Japan's Foreign Ministry confirmed Thursday that Red Cross officials from Japan and North Korea will meet in Beijing later this month to discuss the alleged abductions of Japanese nationals by North Korea and other humanitarian issues. It will mark their first such meeting in more than two years.
Officials from the North Korean and Japanese Red Cross Societies plan to meet in Beijing April 29 and 30 to discuss the whereabouts of 11 Japanese citizens that Tokyo claims were kidnapped by North Korean agents in the 1970s and 1980s. The meeting was announced on North Korean state media Thursday and confirmed by the Japanese Foreign Ministry.
Japan believes its nationals were abducted to help train North Korean spies in Japanese language and culture. Pyongyang has consistently denied any involvement but recently agreed to resume searching for what it calls the missing people.
Japanese government spokesman Yasuo Fukuda said that through this meeting, he hopes Tokyo will get a clear sense of North Korea's thinking on the issue.
The alleged kidnappings have long been a major obstacle in Tokyo and Pyongyang's attempts to establish formal ties. They began normalization talks in 1991 but suspended them in October of 2000, largely because of the abduction issue. Their chilly relations grew colder last December when a suspected North Korean spy ship exchanged fire with Japanese patrol boats.
Signs of a thaw emerged two months later, when Pyongyang freed a former Japanese journalist who had been detained in the North on espionage charges.
In Japan, public concern over the alleged abductions remains strong. The parents of two young women believed to have been forcibly taken by North Korean agents decades ago addressed a parliamentary committee Thursday. They urged the government to resolve the cases as soon as possible.
Akihiro Arimoto, 73, is the father of Keiko Arimoto, who vanished 19 years ago while studying in Europe. Mr. Arimoto complains that the Foreign Ministry is not doing enough to find her. He said that he and his wife want to see their child's face while they are still healthy.

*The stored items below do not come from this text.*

Computed values

2H-Si0.5Ge0.5, +1.2% uniaxial strain along [11-20]; GGA-PBEsol; lattice constant a: 3.916 Å; lattice constant c: 6.454 Å; density: 3.874 g/cm³; mean distance to the nearest neighbour: 2.402 Å; shortest distance from Si to its first shell of neighbours: 2.402 Å; longest distance from Si to its first shell of neighbours: 2.419 Å
nickel monosilicide (Pmmn); GGA-PBEsol; lattice constant a: 2.956 Å; lattice constant b: 3.272 Å; lattice constant c: 4.676 Å; density: 6.372 g/cm³; mean distance to the nearest neighbour: 2.333 Å; shortest distance from Si to its first shell of neighbours: 2.333 Å [experiment: a = 3.021 Å (synchrotron powder XRD, on the paper's own axes); NiSi (Pnma): density = 5.927 g/cm³ (X-ray)]
CaMg14Nb (P-6m2), +1.6% biaxial strain in the (0001) plane; GGA-PBEsol; lattice constant a: 6.521 Å; lattice constant c: 10.11 Å; density: 2.110 g/cm³; mean distance to the nearest neighbour: 3.068 Å; shortest distance from Ca to its first shell of neighbours: 3.247 Å; longest distance from Ca to its first shell of neighbours: 3.261 Å
Ba4P2FCl (C2/m), -0.5% biaxial strain in the (010) plane; GGA-PBEsol; lattice constant a: 14.28 Å; lattice constant b: 4.557 Å; lattice constant c: 7.847 Å; density: 4.402 g/cm³; mean distance to the nearest neighbour: 3.132 Å; shortest distance from Ba to its first shell of neighbours: 3.114 Å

compound  symmetry  system  expt.  method  average volume per atom [A^3/atom]
Cd2 Mg1 Se3  Cc, No. 9  -  -  r²SCAN  27.9
As1 Ga1 In2 P2  Cm, No. 8  -  -  PET-OMat-S (machine-learned potential)  25.4
C1 Ga1 Ta1 Ti1  P-3m1, No. 164  biaxially strained by -3% in the (0001) plane  -  GAM  13.2
BaSnO3  Cmcm  -  BaSnO3 (Pm-3m): volume = 13.87 Å³/atom (diffraction)  rigid-ion Morse (force field)  14.4
Y6Al2N  Fm-3m  -  -  r²SCAN  24.6
β-PbO2  P42/mnm  +2.4% biaxial strain in the (100) plane  unstrained PbO2 (P42/mnm): volume = 13.88 Å³/atom (diffraction)  HSE12s  13.7
rock-salt CaO  Fm-3m  -  volume = 13.95 Å³/atom (298 K, diffraction)  LDA  13.2
zincblende cadmium selenide  -  ε_[111] = +3%, uniaxial  unstrained CdSe (P63mc): volume = 28.05 Å³/atom (diffraction)  PBEsol  28.6
nickel monosilicide  P4/nmm, No. 129  -  NiSi (Pnma): volume = 12.10 Å³/atom (diffraction)  LDA  11.1
α-quartz germanium dioxide  P3<sub>2</sub>21, No. 154  -  volume = 13.54 Å³/atom (298 K, diffraction)  rSCAN  13.5
Sr2AsI  R-3m  +1.5% uniaxial strain along [1-100]  -  r²SCAN  36.5
Hf1 S4 V1  P2/m, No. 10  -  -  r2SCAN+D3(BJ)  19.8
At2 H1 Lu1  P6<sub>3</sub>/mmc, No. 194  external pressure of 1 GPa  -  HSE06+D3  26.5
In1 S3 Si1  C2/m, No. 12  -  -  HSE06+D3(BJ)  21.0
Al2 N4 Zn1 Zr1  Pm, No. 6  -  -  r²SCAN  12.0
C1 Ge4  R3m, No. 160  biaxially strained by +1% in the (0001) plane  -  PBEsol  18.6
O8 Sn3 Zr1  I-42m, No. 121  -  -  r²SCAN  11.4
Al1 Bi2 Ga2 P1  I-4m2, No. 119  -  -  OFR2  27.3
Ba2SrMn2O8  R-3m  +0.75% biaxial strain in the (0001) plane  -  HSE06  15.3
Li2 Pd3 Zn1  P4/mmm, No. 123  -  -  AM05  13.1
Al1 Hf2  P6<sub>3</sub>/mmc, No. 194  -  -  rev-vdW-DF2  19.8
Al3 Cu1 Ni2 Y3  P-62m, No. 189  -  -  MACE-MPA-0 (machine-learned potential)  18.6
Ag4 Pd4 Pt1  I4/mmm, No. 139  -  -  EAM (force field)  15.6
TiMnPt2  I4/mmm  -  -  HSE06  15.2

Another humanitarian concern for Tokyo is the fate of an estimated 1,800 Japanese women who moved to North Korea with their ethnic Korean husbands between 1959 and 1982. They lost contact with their Japanese family members and Pyongyang has generally prevented them from visiting Japan. A handful traveled to their homeland in September of 2000.
The meeting in Beijing has come amid other signs that the isolated Stalinist state may be interested in re-establishing ties with other nations. Pyongyang largely turned away from the United States, and its regional allies, South Korea and Japan, after President Bush took office in January of 2001 and decided to re-examine Washington's relations with Pyongyang.